**Exercise aim:**
Of the lines below, write out exactly those from the line with "3. monoclinic In$_4$Ga$_4$As$_7$P" through the line with "17. monoclinic InAlO$_3$", both included, and skip the rest.
(Provided data begins)
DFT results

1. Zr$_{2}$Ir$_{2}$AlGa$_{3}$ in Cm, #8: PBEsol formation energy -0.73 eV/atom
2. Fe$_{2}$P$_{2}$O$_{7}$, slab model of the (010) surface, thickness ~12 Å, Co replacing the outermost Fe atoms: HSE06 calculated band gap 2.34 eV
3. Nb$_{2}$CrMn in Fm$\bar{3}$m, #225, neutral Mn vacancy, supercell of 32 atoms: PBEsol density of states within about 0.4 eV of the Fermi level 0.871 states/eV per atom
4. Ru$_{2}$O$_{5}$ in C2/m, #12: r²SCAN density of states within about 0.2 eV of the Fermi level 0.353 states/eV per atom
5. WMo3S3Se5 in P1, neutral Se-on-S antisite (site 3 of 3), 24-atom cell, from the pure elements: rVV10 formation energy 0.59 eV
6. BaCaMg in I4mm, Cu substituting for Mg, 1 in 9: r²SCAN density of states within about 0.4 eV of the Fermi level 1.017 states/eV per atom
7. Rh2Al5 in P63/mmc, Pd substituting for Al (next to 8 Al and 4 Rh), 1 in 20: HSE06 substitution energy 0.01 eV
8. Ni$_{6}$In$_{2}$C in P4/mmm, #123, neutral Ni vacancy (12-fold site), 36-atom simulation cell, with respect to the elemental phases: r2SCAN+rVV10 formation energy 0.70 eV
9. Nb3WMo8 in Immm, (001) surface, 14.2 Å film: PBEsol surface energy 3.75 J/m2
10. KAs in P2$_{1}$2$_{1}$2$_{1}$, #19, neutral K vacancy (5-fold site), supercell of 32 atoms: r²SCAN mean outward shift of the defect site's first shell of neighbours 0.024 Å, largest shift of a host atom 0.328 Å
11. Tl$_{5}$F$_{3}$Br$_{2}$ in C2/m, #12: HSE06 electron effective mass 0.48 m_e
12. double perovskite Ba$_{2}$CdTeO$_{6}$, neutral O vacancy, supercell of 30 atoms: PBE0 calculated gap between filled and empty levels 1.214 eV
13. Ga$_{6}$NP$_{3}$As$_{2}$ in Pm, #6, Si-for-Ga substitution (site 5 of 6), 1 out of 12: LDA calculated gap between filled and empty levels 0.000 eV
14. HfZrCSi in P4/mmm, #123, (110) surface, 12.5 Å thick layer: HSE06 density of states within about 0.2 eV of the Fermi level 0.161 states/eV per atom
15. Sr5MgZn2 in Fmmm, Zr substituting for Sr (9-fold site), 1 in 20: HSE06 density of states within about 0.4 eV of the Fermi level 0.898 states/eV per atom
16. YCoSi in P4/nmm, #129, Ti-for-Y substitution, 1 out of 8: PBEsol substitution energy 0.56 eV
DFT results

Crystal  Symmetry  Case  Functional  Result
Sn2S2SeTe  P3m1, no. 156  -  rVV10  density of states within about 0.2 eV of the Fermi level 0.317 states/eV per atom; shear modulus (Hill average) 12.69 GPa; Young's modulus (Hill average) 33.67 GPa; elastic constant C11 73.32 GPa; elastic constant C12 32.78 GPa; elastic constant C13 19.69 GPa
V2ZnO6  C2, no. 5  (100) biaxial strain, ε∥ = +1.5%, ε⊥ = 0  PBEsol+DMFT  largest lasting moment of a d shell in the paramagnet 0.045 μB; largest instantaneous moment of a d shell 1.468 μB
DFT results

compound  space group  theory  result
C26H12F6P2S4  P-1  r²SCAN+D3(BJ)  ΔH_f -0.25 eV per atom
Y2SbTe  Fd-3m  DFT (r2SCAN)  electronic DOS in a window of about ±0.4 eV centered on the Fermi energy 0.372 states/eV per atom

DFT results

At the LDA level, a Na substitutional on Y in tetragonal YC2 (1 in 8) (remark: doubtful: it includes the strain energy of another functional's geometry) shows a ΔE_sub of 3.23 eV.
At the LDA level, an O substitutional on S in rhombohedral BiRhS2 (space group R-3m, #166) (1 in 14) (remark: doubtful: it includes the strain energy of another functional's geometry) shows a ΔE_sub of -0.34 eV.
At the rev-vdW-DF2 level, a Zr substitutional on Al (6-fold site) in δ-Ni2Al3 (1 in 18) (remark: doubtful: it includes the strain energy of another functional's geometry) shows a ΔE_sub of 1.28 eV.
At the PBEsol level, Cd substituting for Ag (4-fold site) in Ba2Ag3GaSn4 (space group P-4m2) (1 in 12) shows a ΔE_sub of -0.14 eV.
(Provided data ends)
(Provided data begins)
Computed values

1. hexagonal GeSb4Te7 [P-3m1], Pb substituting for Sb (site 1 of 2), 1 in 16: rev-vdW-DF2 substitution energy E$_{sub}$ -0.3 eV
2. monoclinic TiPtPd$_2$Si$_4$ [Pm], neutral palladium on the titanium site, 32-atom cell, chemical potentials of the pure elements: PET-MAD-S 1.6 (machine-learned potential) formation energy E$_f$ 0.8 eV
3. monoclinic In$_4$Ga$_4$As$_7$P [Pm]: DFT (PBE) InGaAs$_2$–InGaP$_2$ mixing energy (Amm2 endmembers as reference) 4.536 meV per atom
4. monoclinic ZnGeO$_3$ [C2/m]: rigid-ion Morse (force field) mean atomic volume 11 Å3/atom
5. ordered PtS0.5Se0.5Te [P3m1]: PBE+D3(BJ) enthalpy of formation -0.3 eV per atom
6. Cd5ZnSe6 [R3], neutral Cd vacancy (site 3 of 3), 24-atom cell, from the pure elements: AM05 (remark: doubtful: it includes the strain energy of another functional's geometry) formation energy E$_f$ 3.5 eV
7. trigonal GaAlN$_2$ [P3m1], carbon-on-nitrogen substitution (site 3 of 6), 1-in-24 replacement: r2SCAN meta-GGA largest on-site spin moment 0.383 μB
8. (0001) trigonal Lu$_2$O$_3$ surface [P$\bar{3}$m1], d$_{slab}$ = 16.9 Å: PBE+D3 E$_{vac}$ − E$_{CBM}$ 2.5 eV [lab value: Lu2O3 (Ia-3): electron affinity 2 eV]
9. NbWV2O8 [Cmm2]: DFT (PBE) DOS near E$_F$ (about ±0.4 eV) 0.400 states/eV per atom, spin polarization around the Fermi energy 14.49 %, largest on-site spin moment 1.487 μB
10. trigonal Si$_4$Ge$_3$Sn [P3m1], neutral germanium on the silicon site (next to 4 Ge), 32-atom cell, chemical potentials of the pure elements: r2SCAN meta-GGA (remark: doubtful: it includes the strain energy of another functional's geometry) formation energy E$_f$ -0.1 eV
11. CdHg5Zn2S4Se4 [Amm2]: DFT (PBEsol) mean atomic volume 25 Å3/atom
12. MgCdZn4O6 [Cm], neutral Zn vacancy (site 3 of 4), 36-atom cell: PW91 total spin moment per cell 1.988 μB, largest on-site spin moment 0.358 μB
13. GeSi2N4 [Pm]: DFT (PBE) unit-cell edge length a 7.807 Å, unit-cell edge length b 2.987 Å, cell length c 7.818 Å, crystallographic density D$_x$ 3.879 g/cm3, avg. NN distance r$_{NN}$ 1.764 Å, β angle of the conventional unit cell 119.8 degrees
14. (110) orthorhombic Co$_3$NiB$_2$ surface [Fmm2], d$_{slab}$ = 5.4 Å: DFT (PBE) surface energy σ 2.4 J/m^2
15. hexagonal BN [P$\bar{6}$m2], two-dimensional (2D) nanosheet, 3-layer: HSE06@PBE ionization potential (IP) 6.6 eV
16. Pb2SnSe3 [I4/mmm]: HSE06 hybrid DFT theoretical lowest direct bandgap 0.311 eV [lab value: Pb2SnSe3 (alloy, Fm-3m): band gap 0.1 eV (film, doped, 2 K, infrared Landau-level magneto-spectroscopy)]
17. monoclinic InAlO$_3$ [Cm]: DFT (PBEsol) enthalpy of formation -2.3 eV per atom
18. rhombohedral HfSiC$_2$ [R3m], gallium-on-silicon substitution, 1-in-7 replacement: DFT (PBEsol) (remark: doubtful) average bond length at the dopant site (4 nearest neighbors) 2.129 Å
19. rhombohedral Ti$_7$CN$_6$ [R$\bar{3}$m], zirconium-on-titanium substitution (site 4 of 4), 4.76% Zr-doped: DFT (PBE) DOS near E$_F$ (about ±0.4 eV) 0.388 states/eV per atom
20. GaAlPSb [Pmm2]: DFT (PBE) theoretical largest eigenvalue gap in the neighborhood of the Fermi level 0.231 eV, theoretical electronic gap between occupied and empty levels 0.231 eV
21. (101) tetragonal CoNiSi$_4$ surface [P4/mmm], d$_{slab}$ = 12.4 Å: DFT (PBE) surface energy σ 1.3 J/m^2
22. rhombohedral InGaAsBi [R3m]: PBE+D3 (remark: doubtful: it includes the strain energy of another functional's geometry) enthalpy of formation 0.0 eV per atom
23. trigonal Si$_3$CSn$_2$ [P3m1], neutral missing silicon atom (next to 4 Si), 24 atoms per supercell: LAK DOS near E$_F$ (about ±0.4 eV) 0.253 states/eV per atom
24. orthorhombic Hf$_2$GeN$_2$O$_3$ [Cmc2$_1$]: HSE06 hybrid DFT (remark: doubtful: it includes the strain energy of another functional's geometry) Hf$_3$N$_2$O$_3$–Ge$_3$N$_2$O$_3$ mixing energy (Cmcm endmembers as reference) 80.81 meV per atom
(Provided data ends)
(Provided data begins)
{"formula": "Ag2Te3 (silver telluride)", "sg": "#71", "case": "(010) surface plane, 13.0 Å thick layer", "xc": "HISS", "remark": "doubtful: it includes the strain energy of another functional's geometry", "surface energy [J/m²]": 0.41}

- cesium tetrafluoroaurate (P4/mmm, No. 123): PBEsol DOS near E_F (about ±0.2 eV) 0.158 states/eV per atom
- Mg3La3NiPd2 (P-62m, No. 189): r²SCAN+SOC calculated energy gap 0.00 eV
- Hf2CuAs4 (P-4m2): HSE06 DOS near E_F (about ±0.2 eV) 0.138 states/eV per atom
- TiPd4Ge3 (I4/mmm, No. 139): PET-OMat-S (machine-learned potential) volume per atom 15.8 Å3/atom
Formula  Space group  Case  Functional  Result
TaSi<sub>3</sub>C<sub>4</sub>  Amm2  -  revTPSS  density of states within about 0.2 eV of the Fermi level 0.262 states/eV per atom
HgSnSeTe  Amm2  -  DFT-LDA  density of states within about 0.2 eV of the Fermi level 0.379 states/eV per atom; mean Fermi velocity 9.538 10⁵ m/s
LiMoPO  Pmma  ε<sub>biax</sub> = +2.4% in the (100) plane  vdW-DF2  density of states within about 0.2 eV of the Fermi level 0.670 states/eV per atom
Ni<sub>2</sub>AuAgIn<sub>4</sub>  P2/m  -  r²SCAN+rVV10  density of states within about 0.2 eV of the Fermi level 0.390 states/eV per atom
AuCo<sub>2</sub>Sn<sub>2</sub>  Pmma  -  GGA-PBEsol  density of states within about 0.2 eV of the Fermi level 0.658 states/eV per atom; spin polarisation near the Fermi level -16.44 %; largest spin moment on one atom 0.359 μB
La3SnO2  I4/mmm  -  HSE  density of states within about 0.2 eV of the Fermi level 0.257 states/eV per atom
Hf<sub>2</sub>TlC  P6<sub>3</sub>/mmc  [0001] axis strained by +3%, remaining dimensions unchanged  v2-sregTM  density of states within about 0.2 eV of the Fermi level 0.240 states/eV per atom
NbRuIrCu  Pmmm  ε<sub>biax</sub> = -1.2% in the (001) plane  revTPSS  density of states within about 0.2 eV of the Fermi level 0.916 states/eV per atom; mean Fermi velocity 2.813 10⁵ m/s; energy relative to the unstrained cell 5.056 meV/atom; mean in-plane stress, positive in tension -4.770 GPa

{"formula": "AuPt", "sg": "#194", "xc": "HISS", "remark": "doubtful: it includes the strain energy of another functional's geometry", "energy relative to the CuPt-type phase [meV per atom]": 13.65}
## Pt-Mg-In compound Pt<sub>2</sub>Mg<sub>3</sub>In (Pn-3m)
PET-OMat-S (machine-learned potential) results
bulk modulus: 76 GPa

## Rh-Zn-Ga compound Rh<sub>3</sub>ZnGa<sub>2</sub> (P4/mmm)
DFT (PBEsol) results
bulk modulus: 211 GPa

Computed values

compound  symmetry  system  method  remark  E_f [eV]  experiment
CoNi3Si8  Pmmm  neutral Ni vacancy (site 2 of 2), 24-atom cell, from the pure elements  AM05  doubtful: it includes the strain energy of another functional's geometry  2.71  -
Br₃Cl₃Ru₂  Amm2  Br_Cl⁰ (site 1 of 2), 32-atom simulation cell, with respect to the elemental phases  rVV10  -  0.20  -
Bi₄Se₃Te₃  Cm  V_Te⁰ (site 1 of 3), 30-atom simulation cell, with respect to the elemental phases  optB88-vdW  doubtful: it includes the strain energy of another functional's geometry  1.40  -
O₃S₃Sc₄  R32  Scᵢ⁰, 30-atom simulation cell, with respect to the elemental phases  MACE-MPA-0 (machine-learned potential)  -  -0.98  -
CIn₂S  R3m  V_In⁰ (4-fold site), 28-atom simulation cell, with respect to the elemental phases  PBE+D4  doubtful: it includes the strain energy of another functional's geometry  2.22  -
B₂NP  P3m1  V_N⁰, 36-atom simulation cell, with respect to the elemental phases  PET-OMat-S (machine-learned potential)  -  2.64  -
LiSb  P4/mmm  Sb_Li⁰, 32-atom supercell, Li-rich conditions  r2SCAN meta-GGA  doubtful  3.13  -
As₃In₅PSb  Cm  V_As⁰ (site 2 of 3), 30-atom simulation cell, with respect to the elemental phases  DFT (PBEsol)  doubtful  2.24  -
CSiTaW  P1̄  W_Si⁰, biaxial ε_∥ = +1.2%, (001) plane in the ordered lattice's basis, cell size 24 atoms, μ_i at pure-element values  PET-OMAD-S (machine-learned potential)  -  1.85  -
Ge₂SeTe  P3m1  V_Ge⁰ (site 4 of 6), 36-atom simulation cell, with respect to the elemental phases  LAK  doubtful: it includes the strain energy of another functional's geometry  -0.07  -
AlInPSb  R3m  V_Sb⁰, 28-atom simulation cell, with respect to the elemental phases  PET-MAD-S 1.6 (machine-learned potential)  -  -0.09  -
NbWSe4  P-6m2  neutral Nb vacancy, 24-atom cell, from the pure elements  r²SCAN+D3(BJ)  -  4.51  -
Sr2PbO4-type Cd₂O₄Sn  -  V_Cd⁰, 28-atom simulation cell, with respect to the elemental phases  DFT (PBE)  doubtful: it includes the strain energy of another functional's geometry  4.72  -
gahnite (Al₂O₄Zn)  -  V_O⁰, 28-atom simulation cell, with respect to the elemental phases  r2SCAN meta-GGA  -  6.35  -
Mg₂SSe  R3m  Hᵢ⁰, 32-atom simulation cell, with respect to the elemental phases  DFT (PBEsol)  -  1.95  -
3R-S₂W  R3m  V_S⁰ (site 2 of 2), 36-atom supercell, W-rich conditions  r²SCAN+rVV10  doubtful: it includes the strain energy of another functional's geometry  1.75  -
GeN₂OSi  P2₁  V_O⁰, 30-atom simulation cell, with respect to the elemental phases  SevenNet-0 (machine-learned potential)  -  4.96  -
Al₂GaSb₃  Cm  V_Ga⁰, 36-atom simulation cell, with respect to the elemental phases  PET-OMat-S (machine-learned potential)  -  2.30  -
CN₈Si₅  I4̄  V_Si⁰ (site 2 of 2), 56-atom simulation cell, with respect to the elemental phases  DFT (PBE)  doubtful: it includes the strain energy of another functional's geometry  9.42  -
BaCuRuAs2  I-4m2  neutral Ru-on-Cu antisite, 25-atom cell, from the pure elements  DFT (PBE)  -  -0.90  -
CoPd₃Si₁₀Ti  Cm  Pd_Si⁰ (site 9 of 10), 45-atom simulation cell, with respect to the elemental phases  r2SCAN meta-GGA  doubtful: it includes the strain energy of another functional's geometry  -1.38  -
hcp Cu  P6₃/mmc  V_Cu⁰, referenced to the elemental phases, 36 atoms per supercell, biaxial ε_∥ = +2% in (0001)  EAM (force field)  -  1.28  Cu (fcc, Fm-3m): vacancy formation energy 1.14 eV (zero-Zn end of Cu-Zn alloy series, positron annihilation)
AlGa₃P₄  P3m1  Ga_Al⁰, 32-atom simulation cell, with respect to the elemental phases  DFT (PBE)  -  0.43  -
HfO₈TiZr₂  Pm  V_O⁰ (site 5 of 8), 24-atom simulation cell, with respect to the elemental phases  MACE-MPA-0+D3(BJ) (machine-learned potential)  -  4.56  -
(Provided data ends)
**Written answer:**
3. monoclinic In$_4$Ga$_4$As$_7$P [Pm]: DFT (PBE) InGaAs$_2$–InGaP$_2$ mixing energy (Amm2 endmembers as reference) 4.536 meV per atom
4. monoclinic ZnGeO$_3$ [C2/m]: rigid-ion Morse (force field) mean atomic volume 11 Å3/atom
5. ordered PtS0.5Se0.5Te [P3m1]: PBE+D3(BJ) enthalpy of formation -0.3 eV per atom
6. Cd5ZnSe6 [R3], neutral Cd vacancy (site 3 of 3), 24-atom cell, from the pure elements: AM05 (remark: doubtful: it includes the strain energy of another functional's geometry) formation energy E$_f$ 3.5 eV
7. trigonal GaAlN$_2$ [P3m1], carbon-on-nitrogen substitution (site 3 of 6), 1-in-24 replacement: r2SCAN meta-GGA largest on-site spin moment 0.383 μB
8. (0001) trigonal Lu$_2$O$_3$ surface [P$\bar{3}$m1], d$_{slab}$ = 16.9 Å: PBE+D3 E$_{vac}$ − E$_{CBM}$ 2.5 eV [lab value: Lu2O3 (Ia-3): electron affinity 2 eV]
9. NbWV2O8 [Cmm2]: DFT (PBE) DOS near E$_F$ (about ±0.4 eV) 0.400 states/eV per atom, spin polarization around the Fermi energy 14.49 %, largest on-site spin moment 1.487 μB
10. trigonal Si$_4$Ge$_3$Sn [P3m1], neutral germanium on the silicon site (next to 4 Ge), 32-atom cell, chemical potentials of the pure elements: r2SCAN meta-GGA (remark: doubtful: it includes the strain energy of another functional's geometry) formation energy E$_f$ -0.1 eV
11. CdHg5Zn2S4Se4 [Amm2]: DFT (PBEsol) mean atomic volume 25 Å3/atom
12. MgCdZn4O6 [Cm], neutral Zn vacancy (site 3 of 4), 36-atom cell: PW91 total spin moment per cell 1.988 μB, largest on-site spin moment 0.358 μB
13. GeSi2N4 [Pm]: DFT (PBE) unit-cell edge length a 7.807 Å, unit-cell edge length b 2.987 Å, cell length c 7.818 Å, crystallographic density D$_x$ 3.879 g/cm3, avg. NN distance r$_{NN}$ 1.764 Å, β angle of the conventional unit cell 119.8 degrees
14. (110) orthorhombic Co$_3$NiB$_2$ surface [Fmm2], d$_{slab}$ = 5.4 Å: DFT (PBE) surface energy σ 2.4 J/m^2
15. hexagonal BN [P$\bar{6}$m2], two-dimensional (2D) nanosheet, 3-layer: HSE06@PBE ionization potential (IP) 6.6 eV
16. Pb2SnSe3 [I4/mmm]: HSE06 hybrid DFT theoretical lowest direct bandgap 0.311 eV [lab value: Pb2SnSe3 (alloy, Fm-3m): band gap 0.1 eV (film, doped, 2 K, infrared Landau-level magneto-spectroscopy)]
17. monoclinic InAlO$_3$ [Cm]: DFT (PBEsol) enthalpy of formation -2.3 eV per atom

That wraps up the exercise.